There’s a new head writer too – Steven Moffat. A new companion. An apparently revamped TARDIS interior too. Although judging by the cover of the Radio Times it’s no more than a lick of paint. Mind you, take a look at Cumbrian Sky’s blog (where he’s ridiculously over-excited about the series’ return) and I’m seeing an echo of old-school Doctor Who. Phew. What a relief. Things will be OK. Won’t they?
Before the series even began Moffat appeared to be insuring against anyone criticising the new series by using the “BBC’s undergoing cuts” defence on the BBC News website. Some might see that as deliberately lowering expectations ahead of the main event. A cynical ploy on the part of a struggling PR department. Personally, I’m banking on it being a signal of one overriding goal: a return to plot, thought-provoking storylines, suspense, fear and less dependence on overbearing incidental music.
Moffat has a pedigree. He feels like a reliable sort. I remember people getting very excited when Blink aired for the first time. It held up brilliantly when I watched it again recently. It was a simple idea, executed creatively. It was good old fashioned Doctor Who with some brilliant acting. There was a twist. The Doctor almost seemed like a B-story to the main event. His involvement didn’t – at first – seem central.
The truth is that I have only watched it twice. There are plenty of other fans who would be able to offer a far more considered analysis of the episode and speculate about how this episode (and others by him during the series) showed the head writer-in-waiting at work. I can’t do that. I haven’t analysed it. I don’t need to. I know from memory it’s good enough to revisit whenever I want to.

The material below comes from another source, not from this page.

r2SCAN + Landauer transport gives N in bcc Mo (at the Σ13 (431)[-111] STGB) (interstitial site, solute coverage 3.95 atoms/nm²) (remark: this method missed its lab check on pure metals' clean boundaries; may not be converged) an increase in resistance-area product over the clean boundary of 0.138 fΩ m², a RA of 0.949 fΩ m², a 1 − T̄ (T̄ = mean electron transmission probability) of 52.8 % and a conductance per area from the Landauer formula of 0.5570 ×10¹⁵ S/m².
r2SCAN + Landauer transport predicts that Ta at the symmetric tilt GB in hcp Ru with boundary plane (10-12) and tilt axis [1-210] (substitutional (Ru replaced), solute loading 5.84 atoms per nm²) (remark: this method missed its lab check on pure metals' clean boundaries; may not be converged) has an increase in resistance-area product over the clean boundary of 0.074 fΩ m², a RA of 0.618 fΩ m², a 1 − T̄ (T̄ = mean electron transmission probability) of 51.8 % and a conductance per area from the Landauer formula of 0.8387 ×10¹⁵ S/m².
PBEsol + Landauer transport predicts that P at the Σ9 (221)[1-10] symmetric tilt grain boundary in fcc Cu (substituting for Cu, 1.3 solute atoms per nm²) (remark: the same calculation in r2SCAN missed its lab check on pure metals' clean boundaries; may not be converged) has an increase in resistance-area product over the clean boundary of 0.070 fΩ m², a RA of 0.316 fΩ m², a 1 − T̄ (T̄ = mean electron transmission probability) of 26.5 % and a conductance per area from the Landauer formula of 0.8380 ×10¹⁵ S/m².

I knew the same about ‘The Waters of Mars’. One of a series of three swansong episodes for David Tennant and Russell T Davies, ‘The Waters of Mars’ was the episode BBC HD viewers voted to have broadcast again over Easter weekend. I don’t know how many people actually voted and to be honest I don’t really care. If the BBC only asked a handful of people on Shepherds Bush Green what they thought then I’d be satisfied the vote carried out met standards and guidelines.
We watched the transmission this evening for the simple reason I recalled it was a good story. Inevitably, I made some notes. I wanted to find out what it was I liked about the story and what elements I didn’t like (if any).

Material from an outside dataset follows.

{"compound": "yellow mercuric iodide", "space_group": "Cmc21", "method": "HSE06+D3", "remark": "without LO-TO splitting", "maximum zone-center phonon frequency (no LO-TO splitting) [cm-1]": 209, "lab value": "HgI2 (red, P42/nmc): highest zone-centre phonon 144 cm⁻¹ (single crystal, B1g mode; some weaker modes not observed, Raman)"}
{"compound": "rhombohedral NiPtCl6 (nickel platinum chloride)", "space_group": "R-3", "method": "PBEsol", "largest on-site spin moment [Bohr magnetons]": 1.302}
{"compound": "Pd5Sn", "space_group": "C2/m", "method": "PET-MAD-S 1.6 (machine-learned potential)", "ΔE_f [eV/atom]": -0.4}
{"compound": "hexagonal Ba2PdAuP2 (barium palladium gold phosphide)", "space_group": "P-6m2", "system": "at 4 GPa", "method": "HSE06", "volume per atom [Å3/atom]": 24}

To my mind, ‘The Waters of Mars’ is the only thing which Russell T Davies wrote (a writing credit he shared with Phil Ford incidentally) which has left me feeling satisfied. Sure, there are moments when the music is a little overbearing – running sequences especially. So too the scene where Adelaide Brooke’s backstory is revealed. The seeming dependence on underlining the narrative arc of the previous series does, I’m sorry to say feel to me, like it’s a bit ham-fisted.
Still, it holds up well. It’s Proper Who just like I remember watching Who when I was a kid. And Russell T Davies’ tenure hasn’t always Proper Who the way I wanted it. Sometimes that made me feel really shortchanged. Sometimes it made me feel quite angry. There have been plenty of cigarette breaks had with foolish colleagues where I’ve outlined my displeasure. You won’t be surprised to learn I don’t see them that often any more.
So it’s the ‘Waters of Mars’ and ‘Blink‘ I have in the back of mind as we career towards Matt Smith‘s first proper appearance as the Doctor. The UK 1 minute teaser doesn’t fill me with a huge amount of hope, although the clip from the Jonathan Ross show is better. Still, at least I’m not in the US – the music bed to the American trailer is even worse there. I’m getting tired of seeing stuff based in the UK. I’m tired of seeing Cardiff and London. I want distant worlds. I want imagination. And I’m sick of humour. Stop trying to be funny. I don’t want my Doctor to be funny all the time.
Having said that, the Vampires of Venice sequence broadcast on Jonathan Ross’ show last week (Vampires of Venice) does look quite good. And I can’t stop thinking of ‘Blink‘. I have hope I’ll be a happy Easter bunny come the end of the first episode tomorrow night. I really do.